TEXT FOR ANALYSIS:
== == ==

For this guest post, I am delighted to welcome my friend and colleague, Neil Bettridge. Neil was Project Archivist at the Derbyshire Record Office. I have welcomed Neil before on the blog. He has written a two-part series on the life of Eric Liddell, of Chariots of Fire fame. You can read those here and here. He also … Continue reading Elgar’s Nimrod and Remembrance Services: a Guest Post by Neil Bettridge →
For this guest post, I am delighted to welcome my friend and colleague, Neil Bettridge. Neil was Project Archivist at the Derbyshire Record Office. I have welcomed Neil before on the blog. He has written a two-part series on the life of Eric Liddell, of Chariots of Fire fame. You can read those here and here. He also contributed a post on Charles Dickens’ connections to John Franklin, based on his work at the Record Office. You can read that here.
On this Remembrance Sunday (9th November) there will be the customary National Service of Remembrance held at the Cenotaph in Whitehall, London. Veterans of the armed forces and other eligible participants will march past the stone memorial designed by the architect Edwyn Lutyens, which was first revealed at the 1920 service. At some stage during the marching parade the Massed Bands of the Guards Division will start to play the opening bars of “Nimrod”, and nobody (with a heart) will fail to be moved by its heartfelt and melodious strains. The song seems to be in harmony with the character and atmosphere of the occasion.

“Nimrod” is also frequently performed at other events of national commemoration and mourning. The music was played on the organ at Westminster Abbey before the funeral service of Princess Diana in 1997. On the day of announcement of the death of Queen Elizabeth II in 2022, the BBC Prom concert due to be played at the Royal Albert Hall was dramatically cut short but not before a moving rendition of it had been played as a tribute to the late Queen. Possibly the most moving of such occasions was the funeral service of the Duke of Edinburgh in 2021 in the courtyard of Windsor Castle, when the Band of the Grenadier Guards played it under blue skies to the mass ranks of servicemen with heads bowed.
Many people now associate ‘Nimrod’ with significant moments of national mourning. The music was not created as a stand-alone, memorial piece of music, but was part of a larger work composed by Edward Elgar in 1899 entitled ‘Variations on an Original Theme (Enigma) for Orchestra’. The somewhat dry title belies the wonderful imagination and magnificence of the ‘Enigma Variations’, which is probably the most well-known piece of English classical music. The concept of the piece was that Elgar was trying to sketch out in music the characteristics and personal traits of people whom he knew well and loved in and around Worcester. The original theme had resulted from Elgar improvising on the piano at home after a tiring day teaching violin. On hearing it, his wife, Alice, had interrupted his playing to say “that’s a good tune”. Elgar was initially dismissive, but did go on to say “something could be made out of it”.

== == ==

EXERCISE DESCRIPTION:
Use the blog post about Elgar's "Nimrod" to answer these questions.
(a) At which record office was Neil Bettridge Project Archivist?
(b) Where was the music played on the organ before the funeral service of Princess Diana in 1997?
(c) What had Elgar been teaching on the tiring day before he improvised the original theme at home?

GIVEN DATA:
== == ==

At the PBEsol level, Li8SnGeO8 (Amm2, orthorhombic) (+1.5% shear strain between [010] and [001]) shows an onset of strong absorption (10 per μm) of 3.925 eV, a reflectance at 589 nm of 9.550 %, a refractive index at 589 nm of 1.895, an extinction coefficient at 589 nm of 0.000, a refractive index at 193 nm of 2.143 and an extinction coefficient at 193 nm of 0.492. According to r2SCAN+D3(BJ), C5N4 (R3c, rhombohedral) (+2% biaxial strain in the (11-20) plane) has an onset of strong absorption (10 per μm) of 6.469 eV, a reflectance at 589 nm of 7.307 %, a refractive index at 589 nm of 1.741, an extinction coefficient at 589 nm of 0.000, a refractive index at 193 nm of 2.608 and an extinction coefficient at 193 nm of 0.122. According to revM06, Mg2Hg3Te5 (I-4m2, tetragonal) has an onset of strong absorption (10 per μm) of 2.920 eV, a reflectance at 589 nm of 21.84 %, a refractive index at 589 nm of 2.755, an extinction coefficient at 589 nm of 0.000, a refractive index at 193 nm of 2.604 and an extinction coefficient at 193 nm of 0.995. At the TM level, Ga2AlB2N5 (Imm2) shows an onset of strong absorption (10 per μm) of 4.528 eV, a reflectance at 589 nm of 16.68 %, a refractive index at 589 nm of 2.381, an extinction coefficient at 589 nm of 0.000, a refractive index at 193 nm of 2.998 and an extinction coefficient at 193 nm of 0.719. According to rev-vdW-DF2, Hf2SnS5Se (P3m1) has an onset of strong absorption (10 per μm) of 1.752 eV, a reflectance at 589 nm of 40.31 %, a refractive index at 589 nm of 3.937, an extinction coefficient at 589 nm of 1.416, a refractive index at 193 nm of 2.325 and an extinction coefficient at 193 nm of 2.404. At the DD-RSH-CAM level, OsCuC5N6O (I4mm) shows an onset of strong absorption (10 per μm) of 6.851 eV, a reflectance at 589 nm of 5.071 %, a refractive index at 589 nm of 1.581, an extinction coefficient at 589 nm of 0.000, a refractive index at 193 nm of 1.960 and an extinction coefficient at 193 nm of 0.028. According to HSE06, PbSnMgTe3 (C2/m, monoclinic) (C2 order with 57% unlike pairs) (remark: doubtful: a label or description may not fit the structure that was computed) has an onset of strong absorption (10 per μm) of 1.567 eV, a reflectance at 589 nm of 48.04 %, a refractive index at 589 nm of 4.669, an extinction coefficient at 589 nm of 1.950, a refractive index at 193 nm of 1.540 and an extinction coefficient at 193 nm of 1.810. At the PBEsol level, ilmenite-type zinc metagermanate (R-3, rhombohedral) (-2.25% biaxial strain in the (11-20) plane) shows an onset of strong absorption (10 per μm) of 4.194 eV, a reflectance at 589 nm of 13.60 %, a refractive index at 589 nm of 2.168, an extinction coefficient at 589 nm of 0.000, a refractive index at 193 nm of 2.318 and an extinction coefficient at 193 nm of 0.698. At the r2SCAN level, VInF3 (Pm-3m) shows an onset of strong absorption (10 per μm) of 3.540 eV, a reflectance at 589 nm of 12.77 %, a refractive index at 589 nm of 2.110, an extinction coefficient at 589 nm of 0.059, a refractive index at 193 nm of 1.540 and an extinction coefficient at 193 nm of 0.852. At the DD-RSH-CAM level, CsKCa2As2 (P4mm) shows an onset of strong absorption (10 per μm) of 3.066 eV, a reflectance at 589 nm of 19.19 %, a refractive index at 589 nm of 2.559, an extinction coefficient at 589 nm of 0.000, a refractive index at 193 nm of 1.119 and an extinction coefficient at 193 nm of 1.552. According to PBEsol, In2CS (I-42d, tetragonal) (+4.5% uniaxial strain along [110], other dimensions held) has an onset of strong absorption (10 per μm) of 2.080 eV, a reflectance at 589 nm of 30.80 %, a refractive index at 589 nm of 3.420, an extinction coefficient at 589 nm of 0.484, a refractive index at 193 nm of 1.666 and an extinction coefficient at 193 nm of 1.867. At the HSE06+D3(BJ) level, tungsten sulfide tetrabromide (P-1, triclinic) shows an onset of strong absorption (10 per μm) of 2.343 eV, a reflectance at 589 nm of 25.20 %, a refractive index at 589 nm of 3.016, an extinction coefficient at 589 nm of 0.025, a refractive index at 193 nm of 1.780 and an extinction coefficient at 193 nm of 0.797. According to HSE06+D3(BJ), HfO3 (Cmcm) (+1% biaxial strain in the (010) plane, other dimensions held) has an onset of strong absorption (10 per μm) of 7.981 eV, a reflectance at 589 nm of 9.493 %, a refractive index at 589 nm of 1.891, an extinction coefficient at 589 nm of 0.000, a refractive index at 193 nm of 2.180 and an extinction coefficient at 193 nm of 0.022. According to PBEsol, Al3B3N3SbP2 (P31m, trigonal) (+1.5% biaxial strain in the (0001) plane) has an onset of strong absorption (10 per μm) of 2.406 eV, a reflectance at 589 nm of 30.39 %, a refractive index at 589 nm of 3.453, an extinction coefficient at 589 nm of 0.112, a refractive index at 193 nm of 2.778 and an extinction coefficient at 193 nm of 2.108. At the HSE06 level, cubic KCdF3 (Pm-3m) shows an onset of strong absorption (10 per μm) of 7.107 eV, a reflectance at 589 nm of 2.851 %, a refractive index at 589 nm of 1.406, an extinction coefficient at 589 nm of 0.000, a refractive index at 193 nm of 1.559 and an extinction coefficient at 193 nm of 0.000. Measurements on KCdF3 (Pnma) find a refractive index of 1.46 (at 589 nm). According to GW (G0W0@PBEsol), molybdenum(IV) telluride (P-6m2, hexagonal) (at 2 GPa) has an onset of strong absorption (10 per μm) of 1.593 eV, a reflectance at 589 nm of 46.66 %, an extinction coefficient at 589 nm of 1.780, a refractive index at 193 nm of 1.255 and an extinction coefficient at 193 nm of 1.891. When MoTe2 (2H, P63/mmc) at ambient pressure is measured, the refractive index is 3.3 (at 1550 nm, along c, spectroscopic ellipsometry). According to HSE12s, cinnabar CdTe (P3121) (+2.4% shear strain between [11-20] and [0001]) has an onset of strong absorption (10 per μm) of 2.902 eV, a reflectance at 589 nm of 31.66 %, a refractive index at 589 nm of 3.554, an extinction coefficient at 589 nm of 0.254, a refractive index at 193 nm of 1.498 and an extinction coefficient at 193 nm of 2.414. As measured, unstrained CdTe (F-43m) has a refractive index of 2.67 (infrared). At the EV93 level, Pb2Zn2SeTe3 (P-4m2) (at 1.5 GPa) shows an onset of strong absorption (10 per μm) of 1.901 eV, a reflectance at 589 nm of 37.62 %, a refractive index at 589 nm of 3.931, an extinction coefficient at 589 nm of 0.944, a refractive index at 193 nm of 1.450 and an extinction coefficient at 193 nm of 1.763. At the HSE06 level, ZnHg2S3 (Cc, monoclinic) shows an onset of strong absorption (10 per μm) of 2.661 eV, a reflectance at 589 nm of 21.92 %, a refractive index at 589 nm of 2.718, an extinction coefficient at 589 nm of 0.317, a refractive index at 193 nm of 2.619 and an extinction coefficient at 193 nm of 0.948. According to MGGAC, aurous cyanide (P6mm, hexagonal) has an onset of strong absorption (10 per μm) of 2.526 eV, a reflectance at 589 nm of 19.04 %, a refractive index at 589 nm of 2.548, an extinction coefficient at 589 nm of 0.011, a refractive index at 193 nm of 1.938 and an extinction coefficient at 193 nm of 0.834. At the r2SCAN level, Cu2CdSiO2Te2 (C2, monoclinic) shows an onset of strong absorption (10 per μm) of 2.142 eV, a reflectance at 589 nm of 31.72 %, a refractive index at 589 nm of 3.519, an extinction coefficient at 589 nm of 0.439, a refractive index at 193 nm of 1.726 and an extinction coefficient at 193 nm of 1.753. According to r2SCAN, Na2TeF6 (P-31m, trigonal) (P-31m order with 33% unlike pairs) has an onset of strong absorption (10 per μm) of 2.505 eV, a reflectance at 589 nm of 15.33 %, a refractive index at 589 nm of 2.287, an extinction coefficient at 589 nm of 0.000 and an extinction coefficient at 193 nm of 0.792. According to PBEsol, Al2SbP (I-42d, tetragonal) (at 2 GPa) has an onset of strong absorption (10 per μm) of 2.259 eV, a reflectance at 589 nm of 35.25 %, a refractive index at 589 nm of 3.890, an extinction coefficient at 589 nm of 0.347, a refractive index at 193 nm of 1.025 and an extinction coefficient at 193 nm of 2.557. At the DD-PBE0 level, potassium monoxide (Pnma, orthorhombic) shows an onset of strong absorption (10 per μm) of 5.609 eV, a reflectance at 589 nm of 6.370 %, a refractive index at 589 nm of 1.675, an extinction coefficient at 589 nm of 0.000, a refractive index at 193 nm of 2.075 and an extinction coefficient at 193 nm of 0.286. According to r2SCAN, Mg3Al2P4 (C2/c, monoclinic) (at 1.5 GPa) has an onset of strong absorption (10 per μm) of 3.133 eV, a reflectance at 589 nm of 28.04 %, a refractive index at 589 nm of 3.251, an extinction coefficient at 589 nm of 0.002, a refractive index at 193 nm of 1.669 and an extinction coefficient at 193 nm of 2.885. At the HSE06 level, Mg2Sn3ZnO6 (Pm, monoclinic) shows an onset of strong absorption (10 per μm) of 2.632 eV, a reflectance at 589 nm of 19.03 %, a refractive index at 589 nm of 2.547, an extinction coefficient at 589 nm of 0.007, a refractive index at 193 nm of 1.999 and an extinction coefficient at 193 nm of 1.197. At the PBEsol level, SrLaBiZrO6 (R3, rhombohedral) shows an onset of strong absorption (10 per μm) of 3.814 eV, a reflectance at 589 nm of 16.81 %, a refractive index at 589 nm of 2.390, an extinction coefficient at 589 nm of 0.000, a refractive index at 193 nm of 2.032 and an extinction coefficient at 193 nm of 1.676. At the DD-RSH-CAM level, beryllia (P42/mnm, tetragonal) (+3% biaxial strain in the (100) plane, other dimensions held) shows an onset of strong absorption (10 per μm) of 11.23 eV, a reflectance at 589 nm of 4.888 %, a refractive index at 589 nm of 1.568, an extinction coefficient at 589 nm of 0.000, a refractive index at 193 nm of 1.634 and an extinction coefficient at 193 nm of 0.000. When unstrained BeO (hexagonal, P63mc) is measured, the refractive index is 1.72 (at 589 nm). According to optPBE-vdW, scandium(III) chloride (Pmmn, orthorhombic) (on the lattice of YCl3) has an onset of strong absorption (10 per μm) of 3.487 eV, a reflectance at 589 nm of 12.85 %, a refractive index at 589 nm of 2.117, an extinction coefficient at 589 nm of 0.000, a refractive index at 193 nm of 1.215 and an extinction coefficient at 193 nm of 1.040. At the GW (G0W0@HSE06) level, Ca5Bi2O2 (P4/mmm, tetragonal) (+2.4% biaxial strain in the (001) plane) shows an onset of strong absorption (10 per μm) of 2.678 eV, a reflectance at 589 nm of 23.59 %, a refractive index at 589 nm of 2.889, an extinction coefficient at 589 nm of 0.000, a refractive index at 193 nm of 1.364 and an extinction coefficient at 193 nm of 2.215. According to r2SCAN, ZnSiP2 (Pna21) has an onset of strong absorption (10 per μm) of 2.965 eV, a reflectance at 589 nm of 30.71 %, a refractive index at 589 nm of 3.486, an extinction coefficient at 589 nm of 0.001, a refractive index at 193 nm of 1.755 and an extinction coefficient at 193 nm of 2.745. Experiment gives ZnSiP2 (I-42d) a refractive index of 3.06 (at 900 nm, in the basal plane, 300 K). At the r2SCAN+D3(BJ) level, orthorhombic mercury oxide (-2.4% uniaxial strain along [010], other dimensions held) shows an onset of strong absorption (10 per μm) of 2.798 eV, a reflectance at 589 nm of 21.67 %, a refractive index at 589 nm of 2.712, an extinction coefficient at 589 nm of 0.266, a refractive index at 193 nm of 1.844 and an extinction coefficient at 193 nm of 1.107. In experiments on unstrained HgO (yellow, Pnma), the refractive index is 2.37.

== == ==

OUTPUT:
(a) The Derbyshire Record Office.
(b) At Westminster Abbey.
(c) Violin.